As news of Fight Club spreads, more members of the Armed Forces are realising how they could already be using computer simulations for training. Members of Reservist and Regular units have been getting in touch with the Fight Club to ask for advice on how to deliver computer-based training in their own units. The Fight Club is committed to this type of collaborative working; there is no value in junior commanders all over the armed forces duplicating the same work. Fight Club is becoming like a “Git Hub” platform for planning and fighting solutions.
The Fight Club is still recruiting, still battling through Operation Rising Moon and still providing a forum for military professionals to discuss gaming, but it has ambitious plans for the future. It will host competitions, providing an opportunity for participants and participating teams to test their skills against greater, non-simulated opponents and provide objective feedback on their quality and competence. It will host conferences allowing club members to take advantage of commercial and academic events to improve gaming, thinking and collaboration. And the Fight Club will host concentrations, these will be bespoke events that will allow all members of the Fight Club Association to come together with industry and academic leaders in the field to learn from best practices and cutting-edge developments.

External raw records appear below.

Simulation summary

With hybrid DFT (HSE06), we obtain for the (100) surface plane of tetragonal BaCa₃Pd [I4mm] (5.7 Å thick film) (remark: doubtful: the gap is so narrow that the bands may be crossed or inverted) a calculated bandgap of 0.1 eV.

Calculations on the (010) surface plane of orthorhombic TiNb₂Mo₃ [Amm2] (6.8 Å thick film) with r²SCAN+D3(BJ) yield a calculated bandgap of 0.0 eV.

With hybrid DFT (HSE06), we obtain for the (001) surface plane of monoclinic Pd₂InSb [P2₁/c] (15.4 Å thick film) a calculated bandgap of 0.0 eV.

Calculations on the (101̄0) surface plane of hexagonal Ni₅Si [P6̄2m] (3.7 Å thick film) with hybrid DFT (HSE06) yield a calculated bandgap of 0.0 eV.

Simulation summary

With SevenNet-0 (machine-learned potential), we obtain for W₂CoCu (P4/mmm) (remark: without LO-TO splitting) a highest Γ-point phonon frequency of 219 cm^-1. With PBEsol, we obtain for cubic perovskite strontium zirconate (remark: without LO-TO splitting) a highest Γ-point phonon frequency of 570 cm^-1. Calculations on AgInCl₄ (C2/m) (+1.5% biaxial strain in the (100) plane, other dimensions held) with PBE+D3(BJ) (remark: without LO-TO splitting) yield a highest Γ-point phonon frequency of 276 cm^-1. Calculations on WS3 (Pm-3m) (+2.4% biaxial strain in the (111) plane) with GFN1-xTB (tight binding) (remark: without LO-TO splitting) yield a highest Γ-point phonon frequency of 407 cm^-1. Calculations on lanthanum bismuthide (Fm3̄m) (on the lattice of LaSb) with PBEsol (remark: without LO-TO splitting) yield a highest Γ-point phonon frequency of 120 cm^-1. With rev-vdW-DF2, we obtain for Pb₄C₃Ge (Amm2) (remark: without LO-TO splitting) a highest Γ-point phonon frequency of 456 cm^-1. Calculations on YSc₂InN₄ (I4̄m2) with PET-OMat-S (machine-learned potential) (remark: without LO-TO splitting) yield a highest Γ-point phonon frequency of 496 cm^-1. Calculations on alpha-tin (+1.6% uniaxial strain along [001]) with PET-OMAD-S (machine-learned potential) (remark: without LO-TO splitting) yield a highest Γ-point phonon frequency of 182 cm^-1. Experiment gives Sn (diamond cubic (alpha-Sn), Fd-3m) a highest zone-centre phonon of 198 cm⁻¹ (film, 300 K, Raman spectroscopy).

Calculated properties

Formula  Space group  System  Functional  Theoretical smallest direct gap [eV]  experiment
NaBrF  #139  on the lattice of NaClF  B1WC  2.161  -
HgCl2  Pnma  +1.5% biaxial strain in the (100) plane  RS-DDH  5.481  unstrained HgCl2 (Pnma): band gap 4.4 eV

According to PET-OMat-S (machine-learned potential), NaLaGeO4 (P4/nmm, #129) (remark: without LO-TO splitting) has a top optical phonon of 799 cm-1.

At the rVV10 level, InGeS3 (C2/m) (-1% biaxial strain in the (001) plane) (remark: without LO-TO splitting) shows a top optical phonon of 401 cm-1.

According to PET-OMAD-S (machine-learned potential), Cs2Au2HfSe3S (P1, #1) (remark: without LO-TO splitting) has a top optical phonon of 338 cm-1.

At the PET-OMAD-S (machine-learned potential) level, ordered PbS0.4Se0.6 (R3m, #160) (remark: without LO-TO splitting) shows a top optical phonon of 238 cm-1.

The big success of this nascent Fight Club effort is the expansive human network which continues to grow stronger by the day. There are already participants across all services, government, industry, academia, and most recently, Fight Club has formed an innovative partnership with a Hollywood film company to prototype a new VR simulation in human domain engagement. In less than three months, a small group of military professionals have ignited a fire which is spreading fast and positively changing military culture for the better.